With facilitation from Bubugo Conservation Trust, the project participants engaged in a discussion around how to best protect the reforested riverbanks and created a group Forest Management Plan. This sustainable management plan includes important forest rules and community decisions including approved forest activities, fines and offences, plan for community sensitization, patrol and security schedules, tree planting and forest maintenance systems, and beekeeping and hive management. This plan has become the guiding document for the project.
It was financed through a crowdfunding campaign that was shared by the Jinja community, tourism operators, environmental activists, and Nile River enthusiasts.

Activity
According to the text on the reforested riverbanks, how was the project financed?

Material shown
Zr -2.105 2.67 24.876
Hf -4.787 4.926 25.155
Hf 0.272 4.737 25.284
O -1.449 5.918 25.665
O 3.504 5.925 25.692
O -3.473 3.533 26.239
O 1.563 3.511 26.338
O -0.917 3.546 26.425
O -0.943 8.619 26.411
O 1.053 6.017 26.675
O 1.026 0.867 26.908
Zr -2.237 4.949 27.498
Zr 2.872 4.934 27.471
Hf 0.335 7.634 27.785
Hf 0.357 2.536 27.88
O -1.475 1.587 28.306
O -1.487 6.634 28.283
O -3.473 3.933 28.858
O 1.595 3.949 28.869
O -0.928 3.927 29.025
O 4.148 3.933 29.02
O 1.045 6.56 29.445
O 1.063 1.539 29.536
Zr -2.193 2.545 30.105
Zr 2.895 2.563 30.115
Hf -4.719 4.887 30.446
Hf 0.347 4.895 30.431
O -1.475 5.879 30.912
O 3.584 5.871 30.914
O -3.469 3.508 31.466
O 1.6 3.513 31.472
O -0.915 3.523 31.647
O -0.912 8.564 31.652
O 1.048 0.846 32.148
O 1.057 5.903 32.121
Zr -2.183 4.881 32.727
Zr 2.876 4.884 32.731
Hf 0.35 2.534 33.053
Hf 0.352 7.571 33.059
O -1.468 1.547 33.539
O -1.465 6.583 33.539
O -3.455 3.892 34.088
O 1.605 3.895 34.087
O -0.913 3.886 34.279
O 4.149 3.885 34.28
O 1.058 1.51 34.758
O 1.061 6.543 34.752
Zr -2.174 2.508 35.352
Zr 2.886 2.506 35.352
Hf -4.701 4.858 35.669
Hf 0.362 4.856 35.67
O -1.447 5.847 36.176
O 3.616 5.846 36.176
O -3.451 3.486 36.702
O 1.612 3.486 36.704
O -0.901 3.492 36.919
O -0.902 8.531 36.92
O 1.099 0.832 37.354
O 1.099 5.872 37.352
Zr -2.174 4.859 37.977
Zr 2.889 4.859 37.977
Hf 0.376 2.483 38.29
Hf 0.375 7.522 38.289
O -1.377 1.474 38.831
O -1.377 6.513 38.831
O -3.438 3.822 39.315
O 1.625 3.822 39.316
O -0.903 3.855 39.562
O 4.16 3.855 39.562
O 1.217 1.373 39.919
O 1.216 6.412 39.919
Zr -2.184 2.47 40.594
Zr 2.879 2.47 40.594
Hf -4.67 4.812 40.91
Hf 0.393 4.812 40.91
O -1.015 1.12 41.558
O -1.015 6.159 41.558
O 1.469 3.349 41.922
O 1.469 8.388 41.922

The defect with the wall at one place (Hf31LaO127Zr32, charge +1), relaxed in r2SCAN+rVV10:
191
Lattice="5.0629 5.039 0 -5.0629 5.039 0 0.1845 -0.3159 42.0486" pbc="T T T"
O -1.252 3.9 0.123
O 3.811 3.9 0.123
O -3.829 6.146 0.462
O 1.234 6.146 0.462
Hf -0.16 2.465 1.157
Hf -0.16 7.504 1.157
Zr -2.653 4.818 1.464
Zr 2.409 4.818 1.464
O -0.993 5.912 2.113
O 4.07 5.912 2.113
O 1.125 3.447 2.48
O 1.125 8.486 2.479
O -1.397 3.478 2.732
O -1.397 8.517 2.732
O -3.464 5.843 3.193
O 1.598 5.843 3.193
Hf -0.157 4.834 3.773
Hf -0.157 9.873 3.773
Zr 2.392 2.458 4.088
Zr 2.392 7.497 4.088
O -0.872 1.461 4.681
O -0.872 6.5 4.681
O 1.127 3.848 5.12
O 1.127 8.887 5.12
O -1.393 3.847 5.341
O 3.669 3.847 5.341
O -3.401 6.533 5.857
O 1.662 6.533 5.857
Hf -0.139 2.498 6.393
Hf -0.139 7.537 6.392
Zr -2.662 4.845 6.713
Zr 2.4 4.844 6.713
O -0.843 5.854 7.28
O 4.219 5.855 7.28
O 1.133 3.479 7.761
O 1.133 8.518 7.76
O -1.382 3.481 7.961
O -1.382 8.519 7.96
O -3.376 5.834 8.493
O 1.687 5.833 8.493
Hf -0.132 4.853 9.009
Hf 4.931 4.853 9.009
Zr 2.402 2.499 9.335
Zr 2.403 7.537 9.335
O -0.829 1.502 9.902
O -0.831 6.54 9.902
O -3.924 3.881 10.385
O 1.138 3.882 10.389
O -1.378 3.879 10.585
O 3.684 3.881 10.583
O -3.376 6.574 11.118
O 1.688 6.572 11.117
Hf -0.124 2.525 11.63
Hf -0.124 7.564 11.629
Zr -2.656 4.871 11.952
Zr 2.404 4.868 11.951
O -0.844 0.854 12.535
O -0.837 5.889 12.534
O 1.137 3.507 13.016
O 1.139 8.549 13.003
O -1.373 3.516 13.221
O -1.375 8.549 13.216
O -3.385 5.871 13.722
O 1.675 5.866 13.72
Hf 4.939 4.89 14.249
Hf -0.122 4.89 14.252
Zr 2.402 2.519 14.576
Zr 2.406 7.553 14.569
O -0.87 1.507 15.19
O -0.885 6.534 15.189
O -3.912 3.893 15.605
O 1.147 3.897 15.64
O 3.694 3.913 15.843
O -1.365 3.906 15.862
O 1.573 1.483 16.307
O 1.59 6.524 16.289
Hf -0.094 2.567 16.875
Hf -0.088 7.613 16.86
Zr -2.642 4.907 17.192
Zr 2.407 4.903 17.202
O -1.193 1.205 17.905
O -1.21 6.264 17.9
O 1.298 8.496 18.201
O 1.322 3.418 18.281
O 3.878 3.715 18.444
O -1.188 3.701 18.496
O -3.6 5.886 18.931
O 1.387 5.882 18.875
Zr -2.297 2.25 19.488
Zr -2.221 7.274 19.493
Hf 0.173 9.674 19.775
Hf 0.25 4.487 19.85
O 3.667 5.779 20.508
O -1.323 5.742 20.607
O 1.545 8.403 20.771
O 1.483 3.046 20.946
O -1.074 8.393 20.991
O -1.025 3.278 21.164
O 1.151 5.418 21.476
O -4.231 5.526 21.746
Zr -2.366 4.617 22.156
Zr 2.863 4.657 22.154
La 0.185 7.174 22.378
Hf 0.246 2.286 22.474
O -1.933 6.347 23.131
O 3.275 6.425 23.105
O -3.514 3.614 23.746
O 1.489 3.859 23.673
O -0.973 3.742 23.76
O -1.055 8.736 23.843
O 0.761 1.458 24.362
Zr -2.11 2.43 24.889
Zr -2.32 7.375 24.851
Hf 0.27 9.707 25.155
Hf 0.268 4.509 25.274
O -1.442 5.699 25.667
O 3.516 5.687 25.693
O 1.56 3.301 26.328
O 1.596 8.371 26.251
O -0.922 3.328 26.425
O -0.946 8.399 26.421
O 1.056 5.818 26.65
O -4.038 5.702 26.904
Zr 2.874 4.734 27.47
Zr -2.236 4.756 27.498
Hf 0.337 7.433 27.786
Hf 0.354 2.333 27.877
O -1.481 1.396 28.305
O -1.488 6.443 28.287
O -3.478 3.751 28.86
O 1.587 3.764 28.86
O -0.929 3.742 29.025
O -0.915 8.788 29.022
O 1.05 6.378 29.442
O 1.065 1.361 29.537
Zr -2.199 2.381 30.105
Zr -2.175 7.438 30.115
Hf -4.724 4.719 30.447
Hf 0.34 4.725 30.43
O -1.476 5.721 30.912
O 3.583 5.713 30.914
O -3.472 3.357 31.468
O 1.597 3.363 31.471
O -0.923 3.373 31.648
O -0.921 8.413 31.654
O 1.039 0.703 32.148
O 1.047 5.759 32.119
Zr -2.186 4.751 32.727
Zr 2.873 4.755 32.73
Hf 0.346 2.398 33.053
Hf 0.348 7.436 33.059
O -1.478 1.423 33.541
O -1.474 6.458 33.541
O -3.465 3.775 34.086
O 1.595 3.777 34.085
O -0.917 3.769 34.279
O 4.145 3.769 34.28
O 1.056 1.399 34.759
O 1.06 6.431 34.753
Zr -2.186 2.411 35.353
Zr -2.188 7.449 35.353
Hf -4.712 4.757 35.67
Hf 0.35 4.755 35.672
O -1.453 5.757 36.177
O 3.61 5.756 36.178
O -3.459 3.402 36.703
O 1.604 3.402 36.704
O -0.915 3.408 36.922
O -0.915 8.447 36.922
O 1.084 0.755 37.355
O 1.084 5.795 37.354
Zr -2.181 4.794 37.977
Zr 2.882 4.794 37.977
Hf 0.367 2.416 38.29
Hf 0.367 7.455 38.29
O -1.389 1.412 38.841
O -1.389 6.451 38.841
O -3.455 3.776 39.312
O 1.608 3.776 39.312
O -0.914 3.803 39.564
O 4.149 3.803 39.564
O 1.207 1.336 39.92
O 1.207 6.375 39.919
Zr -2.202 2.437 40.601
Zr 2.861 2.437 40.601
Hf -4.692 4.79 40.906
Hf 0.371 4.79 40.906
O -1.018 1.111 41.57
O -1.018 6.15 41.57
O 1.465 3.353 41.921
O 1.465 8.392 41.921

The defect with the wall at one place (Hf31LaO127Zr32, charge +1), relaxed in r2SCAN+rVV10:
191
Lattice="5.0629 5.039 0 -5.0629 5.039 0 0.1845 -0.3159 42.0486" pbc="T T T"
O -1.282 3.877 0.121
O 3.781 3.877 0.121
O -3.849 6.136 0.444
O 1.214 6.136 0.444
Hf -0.17 2.456 1.149
Hf -0.17 7.495 1.149
Zr -2.656 4.818 1.446
Zr 2.407 4.818 1.446
O -0.991 5.901 2.122
O 4.072 5.901 2.122
O 1.139 3.433 2.464
O 1.139 8.472 2.465
O -1.384 3.469 2.728
O -1.384 8.507 2.728
O -3.452 5.831 3.186
O 1.611 5.831 3.186
Hf -0.127 4.806 3.765

K -5.718 -6.519 5.568
K -8.606 -1.761 5.561
K -16.978 -6.538 5.665
K -14.173 -5.109 6.514
K -8.414 -4.912 6.706
O -12.877 -7.01 7.793
O -7.196 -6.969 7.898
O -10.793 -5.01 7.874
O -10.383 -1.981 7.922
Bi -11.304 -6.644 9.163
O -9.569 -6.862 10.336

O in place of one Bi atom (Bi11K12O37, charge +2, atomic moments summing to 0.9 μB), loosely relaxed in r2SCAN:
60
Lattice="-2.8467 -8.2176 6.0914 -8.54 1.6435 6.0914 -8.54 -1.6435 -6.0914" pbc="T T T"
O -7.715 -1.694 -3.435
O -10.058 -2.815 -2.702
O -6.835 -1.518 -2.124
O -12.615 -1.379 -1.871
O -9.84 -6.115 -1.766
O -9.819 -1.807 -1.749
K -5.534 -3.356 -0.477
K -11.497 -3.436 -0.45
K -14.095 -1.632 0.322
K -11.42 -6.666 0.532
K -8.404 -1.664 0.504
K -2.787 -1.456 0.579
O -8.093 -6.666 1.724
O -5.172 -1.773 1.744
O -7.407 0.389 1.713
O -10.145 -8.784 1.844
O -13.759 -6.576 1.837
O -10.366 -4.661 1.82
O -4.64 -4.66 1.826
O -16.024 -4.388 1.802
O -7.409 -3.698 1.758
O -13.072 -3.525 1.822
O -10.711 -1.748 1.824
O -13.008 0.337 1.803
O -15.941 -1.212 2.033
Bi -8.61 -4.98 2.927
Bi -5.727 -0.091 2.866
Bi -2.877 -4.91 2.957
Bi -14.32 -4.791 2.952
Bi -11.242 -0.051 2.958
Bi -8.334 -8.227 3.101
Bi -5.762 -3.365 3.092
Bi -11.397 -3.311 3.134
Bi -14.496 -8.067 3.165
Bi -17.184 -3.145 3.17
O -12.51 -8.769 3.721
O -9.114 -6.669 4.23
O -6.963 -4.689 4.23
O -6.349 -1.644 4.183
O -6.683 -8.606 4.294
O -3.33 -6.549 4.288
O -15.004 -6.412 4.26
O -12.644 -4.613 4.26
O -9.698 -3.771 4.294
O -4.082 -3.726 4.299
O -15.388 -3.577 4.337
O -11.837 -1.598 4.294
O -9.601 0.321 4.263
K -5.653 -6.473 5.508
K -11.402 -6.558 5.551
K -17.251 -6.503 5.564
K -8.618 -1.738 5.57
K -14.291 -4.973 6.57
K -8.501 -4.926 6.588
O -7.259 -7.069 7.749
O -13.004 -6.893 7.886
O -10.79 -4.934 7.893
O -10.274 -1.921 7.865
Bi -11.321 -6.544 9.174
O -9.531 -6.903 10.241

Response for this exercise
Through a crowdfunding campaign shared by the Jinja community, tourism operators, environmental activists, and Nile River enthusiasts.